With an author name like Rex Mundane, and a well-worn situation such as making a sandwich, there are always a few worries. Has it been done before? Is it trying to be too wild and silly? Is it trying to be too "ha ha I wrote this in under 2 days so go easy on me there, pal?" There are all sorts of pitfalls, and so I walked into PJTA thinking, okay, maybe this will be straightforward. Or maybe it will go off on a tangent.
Or worse, it could be the sort of game that picks you apart for performing Every! Single! Step! to make a sandwich. I had this in sixth grade. There was stuff like taking off the lid and so forth and putting the knife in the peanut butter, and the teachers did all they could to show you it wasn't quite like that, or you missed a step. It was painful. Even though I enjoy proofreading and (on a good day) finding bugs in my own tricky code, this annoyed me terribly.
Thankfully it avoids the long list of instructions approach (yay!) and manages to combine straightforwardness and odd tangents well. It's a good fit for the Text Adventure Literacy Jam, because it combines the two well enough to make me laugh. It's not a huge game, and it's not super-ambitious, but I had forgotten I'd set my phone's alarm an hour before looking at it. It was for a cool-down timer for another Internet game I wanted to chip away at. When the alarm went off, I was most of the way through, and my reaction was "silly phone, I don't need to do that right now."
So I was engaged. PJTA hits the usual riffs on adventure games, but they're varied enough, and deep puzzles or plot aren't the main focus. It is a text adventure tutorial, and not just the one that tells you in detail how we wrangle parsers around here, then forces you to wrangle with said parser to gain street cred. It tells you more or less what you need to know, and when, except for a couple verbs you need to guess. Then, it gives more than adequate hints, including one with an NPC who yells at you irascibly until you get it. That was an unexpected humorous twist.
So you may guess making a sandwich isn't all there is to the game. I don't want to spoil it, not because it has a profound moment you'll be mad was spoiled, but because the author organized it with enough care that we could be surprised and laugh as we follow the shaggy-dog story. It's bigger than it seems, as you get out of your kitchen, and you visit your living quarters and beyond. Well beyond.
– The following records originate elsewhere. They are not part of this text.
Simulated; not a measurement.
{"formula": "KCaTaS4", "space_group": "P2_1/m", "property": "Bader charges", "method": {"name": "r²SCAN+rVV10, with Bader's analysis of the density", "program": "our DFT code", "known_error": "In our tests on over 100 crystals, our DFT code's and VASP's mean charges of an element differed by 0.01 e in the median, and by about 0.3 e at most, in perchlorates, where our DFT code's match a calculation with all the electrons."}, "notes": ["A Bader charge is not an oxidation state: in a salt it's usually smaller, and in an alloy it also counts how the atoms share the space.", "Our own script averages the atoms' charges, and gives any maximum of the density on a bond between two like atoms of a non-metal or metalloid to those atoms.", "The values leave out spin–orbit coupling.", "The remaining notes are on the crystal's structure and ground state.", "The gap in r²SCAN+rVV10 is typically 20 to 30% too narrow, by our tests."], "structure": {"cell": {"a": 6.735, "b": 6.825, "c": 8.566, "beta": 107.56}, "sites": [["K", "2e", 0.2392, 0.25, 0.4387], ["Ca", "2e", 0.2766, 0.25, 0.9484], ["Ta", "2e", 0.727, 0.25, 0.8204], ["S", "2e", 0.9307, 0.25, 0.0824], ["S", "2e", 0.9282, 0.25, 0.6512], ["S", "4f", 0.4983, 0.007, 0.2224]], "relaxed_in": "r²SCAN+rVV10", "starting_structure": "a calculated one from the Alexandria database"}, "values": {"mean_charges_e": {"K": 0.85, "Ca": 1.55, "Ta": 2.04, "S": -1.11}, "mean_basin_volumes_Å3": {"K": 21.6, "Ca": 14.0, "Ta": 14.1, "S": 34.5}}, "ground_state": {"method": "r²SCAN+rVV10", "program": "our DFT code", "energy_above_hull_meV_per_atom": 36, "magnetic_order": "none"}, "run_times": {"this_property": ["Our DFT code, r²SCAN+rVV10 single point with Bader charges (14 atoms, 96 k-points): 15 s on 16 vCPUs (Intel Xeon)."]}}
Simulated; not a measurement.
{"formula": "Th3BSe2", "space_group": "C2/m", "property": "plasma frequency and Fermi velocity", "method": {"name": "r²SCAN+rVV10", "program": "The DFT code and BoltzTraP2 26.3.1", "known_error": "In our tests on 28 metals, its plasma frequencies missed the measured ones by 13% in the median and were mostly too high, most of all in the magnets Fe and FeSn, at 1.7 and 2.6 times the measured."}, "notes": ["BoltzTraP2 interpolated the bands from 227 irreducible k-points. The sums over the Fermi surface are at 300 K, without spin–orbit coupling. The plasma frequency is Drude's, unscreened. All electrons are taken to have one mean free path λ, which isn't calculated. Correlations that make electrons heavier are left out."], "values": {"plasma_frequency_eV": 2.94, "rms_fermi_velocity_1e5_m_per_s": 4.75, "resistivity_times_mean_free_path_1e-16_ohm_m2": 28.5, "lowest_plasma_frequency_eV": 1.94, "highest_plasma_frequency_eV": 3.36, "resistivity_times_mean_free_path_along_best_axis_1e-16_ohm_m2": 22.5, "resistivity_times_mean_free_path_along_worst_axis_1e-16_ohm_m2": 55.7}, "structure": {"cell": {"a": 7.086, "b": 12.287, "c": 7.306, "beta": 108.9}, "sites": [["Th", "4i", 0.286, 0, 0.7863], ["Th", "8j", 0.2493, 0.3211, 0.784], ["B", "4g", 0, 0.333, 0], ["Se", "2a", 0, 0, 0], ["Se", "2d", 0, 0.5, 0.5], ["Se", "4h", 0, 0.16, 0.5]], "relaxed_in": "r²SCAN+rVV10", "starting_structure": "a calculated one from the Alexandria database"}, "ground_state": {"method": "r²SCAN+rVV10", "program": "dft", "energy_above_hull_meV_per_atom": 0, "magnetic_order": "none"}, "notes_on_the_results": {"notes": ["The plasma frequency is 3.36 eV along b, 3.30 along a and 1.94 normal to the ab plane, with a root mean square of 2.94. On their own k-mesh, these sums have 0.37 states per eV and atom at the Fermi level.", "The resistivity times λ is 22.5 × 10⁻¹⁶ Ω m² at 2° from a, 23.2 along b and 55.7 at 2° from the normal to the ab plane, with a harmonic mean of 28.5."]}, "run_times": {"this_property": ["r²SCAN+rVV10 single point with band energies, 3 runs (12 atoms, 180 k-points): from 12 s (bands at 227 k-points) to 40 s (bands at 320 k-points) on 16 vCPUs, summing to 84 s.", "BoltzTraP2, band interpolation and Boltzmann transport, 2 runs (12 atoms, 6 bands): 2 s (88 irreducible k-points) and 3 s (227 irreducible k-points) on 4 vCPUs (AMD EPYC).", "Together these used 23 vCPU-minutes."]}}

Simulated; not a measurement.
{"formula": "Pd8SnSb2", "space_group": "Cm", "property": "orbital make-up of the electronic states", "method": {"name": "r²SCAN, with Löwdin's projections of the states", "program": "our DFT code", "known_error": "In our tests on 61 crystals, our DFT code and VASP agreed within 0.05 eV on a centre and 1 point on a share nine times in ten, but another choice of orbitals often changes a share by 10 to 60% of itself, and typically moves a centre by 0.1 eV, or by 0.3 for an early metal's d and 0.7 for a metal's p."}, "notes": ["Our DFT code projects the states on free atoms' orbitals, made orthogonal by Löwdin's method, and our own script averages over energy, so counts and shares are approximate.", "A shell's centre is the mean energy of the middle 80% of its filled states, over all its element's atoms, and its marks are the means around their 10% and 90% points. Its count includes its share of the bonds, so a formally empty shell has one too.", "Energies are from the Fermi level, and states are counted down to −12 eV, or −17 for Sn 5s, Sn 5p, Sb 5s and Sb 5p. A shell may have gaps between its marks, so its centre is a mean and needn't be a level. Weight in a distant band can pull a mark far out, and the centre too.", "Densities of states are of both spins, and are converged to about 5%, except beside narrow peaks and in dips. Those at the Fermi level are averaged over about 0.1 eV, so beside a steep edge they take in its tail.", "The rest of the states lies in shells that aren't named, such as most elements' outer s, or in no orbital, as between the atoms. Most metals' empty p shells aren't projected on, so their neighbours' counts and shares take in part of that weight.", "These states are calculated without spin–orbit coupling, which would split Sb 5p and Sn 5p."], "values": {"filled_shells": {"Pd 4d": {"electrons_per_atom": 9.4, "centre_eV": -2.94, "lower_mark_eV": -5.0, "upper_mark_eV": -1.3}, "Sn 5s": {"electrons_per_atom": 1.4, "centre_eV": -8.08, "lower_mark_eV": -9.0, "upper_mark_eV": -2.0}, "Sn 5p": {"electrons_per_atom": 2.5, "centre_eV": -3.88, "lower_mark_eV": -5.8, "upper_mark_eV": -0.8}, "Sb 5s": {"electrons_per_atom": 1.5, "centre_eV": -10.39, "lower_mark_eV": -11.4, "upper_mark_eV": -3.6}, "Sb 5p": {"electrons_per_atom": 3.2, "centre_eV": -4.42, "lower_mark_eV": -6.2, "upper_mark_eV": -0.8}}, "states_at_the_fermi_level_per_eV_per_atom": 0.37, "mean_states_per_eV_per_atom_in_ranges_from_the_fermi_level": {"−1.5 to 0 eV": 0.8, "−0.3 to 0 eV": 0.37, "0 to 0.3 eV": 0.35, "0 to 1.5 eV": 0.33}, "shares_at_the_fermi_level_percent": {"Pd 4d": 51, "Sb 5p": 22, "Sn 5p": 10, "Sb 5s": 3, "Sn 5s": 2, "the rest": 12}, "states_at_the_fermi_level_per_eV_per_atom_of_its_element": {"Pd 4d": 0.26, "Sn 5s": 0.069, "Sn 5p": 0.41, "Sb 5s": 0.062, "Sb 5p": 0.44}}, "structure": {"cell": {"a": 7.758, "b": 13.012, "c": 4.384, "beta": 123.08}, "sites": [["Pd", "2a", 0, 0, 0], ["Pd", "2a", 0.2952, 0, 0.7749], ["Pd", "4b", 0.1352, 0.3751, 0.0926], ["Pd", "4b", 0.321, 0.1571, 0.2773], ["Pd", "4b", 0.3487, 0.2953, 0.8025], ["Sn", "2a", 0.5912, 0, 0.5514], ["Sb", "4b", 0.0511, 0.1575, 0.5031]], "relaxed_in": "r²SCAN", "starting_structure": "a calculated one from the Alexandria database"}, "ground_state": {"method": "r²SCAN", "program": "our DFT code", "energy_above_hull_meV_per_atom": 32, "magnetic_order": "none"}, "notes_on_the_results": {"notes": ["Within 1.5 eV of the Fermi level the density of states, per eV and atom and averaged over about 0.1 eV, is highest (1.69) at −1.45 eV. Within 1.5 eV of the Fermi level it is lowest (0.28) at the upper end of that range."]}, "run_times": {"this_property": ["Our DFT code, r²SCAN single point with density of states (11 atoms, 9×9×9 k-mesh, 16×16×16 k-mesh for the density of states): 4.6 min on 16 vCPUs (Intel Xeon)."]}}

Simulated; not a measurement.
{"formula": "Fe5Ga3Ge2", "space_group": "Cmcm", "property": "altermagnetism and spin splitting", "method": {"name": "r²SCAN", "program": "dft", "known_error": "Its classing of a given order agreed with a second analysis for all 137 antiferromagnets in our tests, so it is as sure as the calculated order and structure."}, "notes": ["In the calculated order, spins are parallel out to 2.60 Å, and opposed in all of the Fe3–Fe3 pairs at 3.22 Å and in none of the Fe2–Fe3 pairs at 3.58 Å. An element's sites are numbered as they come in the structure. The real crystal's pattern can be another.", "The remaining notes are on the crystal's structure and ground state.", "r²SCAN puts the magnetic metals Cr, Fe and Co too low in energy beside many of their compounds, so one that has been made can seem unstable, most of all where that element is among its competing phases.", "r²SCAN can give a metal moments that are too large, or that the real one lacks, and can choose the wrong order."], "structure": {"cell": {"a": 4.022, "b": 11.946, "c": 11.464}, "sites": [["Fe", "4c", 0, 0.3414, 0.25], ["Fe", "8f", 0, 0.1535, 0.1391], ["Fe", "8f", 0, 0.4701, 0.637], ["Ga", "4a", 0, 0, 0], ["Ga", "8f", 0, 0.3289, 0.0228], ["Ge", "4c", 0, 0.718, 0.25], ["Ge", "4c", 0, 0.9615, 0.25]], "relaxed_in": "r²SCAN", "starting_structure": "a calculated one from the Open Quantum Materials Database"}, "values": {"is_altermagnet": false, "largest_spin_moment_within_a_sphere_μB": 2.51, "best_other_order_less_best_altermagnet_meV_per_magnetic_atom": -68}, "ground_state": {"method": "r²SCAN", "program": "dft", "energy_above_hull_meV_per_atom": 45, "magnetic_order": "antiferromagnetic"}, "notes_on_the_results": {"notes": ["It isn't an altermagnet, since an inversion takes one spin's atoms to the other's, which makes the two spins' bands the same at every k-point. Of the orders that were searched, the best altermagnet lies 68 meV per Fe higher. That compares the best order of each sort on the structure and k-points of the search's rougher runs, and so leaves out what each gains by relaxing.", "The remaining notes are on the crystal's structure and ground state.", "Against the structure on which the magnetic orders were first compared, the lowest one's relaxation shifts atoms by up to 0.11 Å."]}}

There are many other elements you wouldn't expect, and maybe they are generic elements for fantasy adventures, but they're thrown together for comedic effect.
This is not the first text adventure to get all meta with relatively pleasant and silly jokes, and it won't be the last. In IFComp, people might be tired of this straightforward approach, or it might need a more detailed payoffs. But one pops up every few years. The last one that comes to mind is Mike Gillis's This Won't Make You Happy from IFComp 2020. The same level of meta-humor and story length but definitely very different stories! Also, I like how PJTA gives you a different item to find depending on which part of the sandwich you look for first. The puzzles seem the same, but it's a nice touch nonetheless.
It's pretty clear PJTA is winking at you to join in the joke and see where it goes. There's nothing profound, but TALJ 2023 would be lesser without it, and given that it was the first game I played, it was very welcoming indeed. And while on the one hand a story with emotional depth will almost certainly beat it for first place, it feels very much at home in TALJ.